Introducing pugdebug

on April 01, 2015. in Software, Programming, Development. A 2 minute read.

In my spare time in the past few months I was working on a tool that would help
me in my every day job as a PHP programmer. As you may, or may not, know, I’m
using vim as my editor/almost IDE, but one thing that is missing from it is the
ability to debug PHP files remotely. Yes, there are a bunch of plugins out
there that add debugging to vim, but none of them felt usable for me.
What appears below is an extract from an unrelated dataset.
Ru₃Mn deposited on HfO₂ was studied in ML-r²SCAN (remark: a learned potential made the glass; this method failed a lab check), where its Φm,eff equals 4.29 eV.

And based on my google searches, there are no standalone remote debuggers for
PHP, that work on Linux.

In February this year I started to work on a desktop application that would help
me address this issue.

pugdebug

pugdebug  is a PyQt desktop application meant to be used as a remote debugger for PHP,
that communicates with xdebug.

It is meant to be a debugger and only a debugger. There are a plenty of (good) IDEs
that include remote debugging and I’m not going to start writing another one
(although I did start one, once).

The application is still pretty simple, ugly as hell, but it works. Sort of.
There are still a few kinks left to sort out and I’m doing my best to
write them all down.

It’s dependencies are Python 3.4, Qt 5.4, SIP 4.6 and PyQt 5.4. The
read me file
should have a bit more details on how to start using it. I know it’s a bit messy
to set everything up, but I am working on building executables for different
Linux distros. That stuff is hard!

It is lincesed under the GNU GPL v3 license, because PyQt.

Using pugdebug

Start the application, click the start button and then it waits for incomming
connections. Load a PHP page to start a
HTTP debug session,
and pugdebug should break on the first line of your code.

Stepping around the code is possible with the step into, step out and step over
commands. At each step, pugdebug will get the current variables state from xdebug
and display them.

Double clicking on lines in the code viewer will set breakpoints on those lines.
Do note though that there needs to be a debugging session active to be able to
set a breakpoint. This will change in the (near) future.

And that’s about it. While I know it doesn’t look like much, this was, and still
is, a nice learning experience for me and the best part of it is that I was using
pugdebug earlier this week to debug a PHP application I’m working on.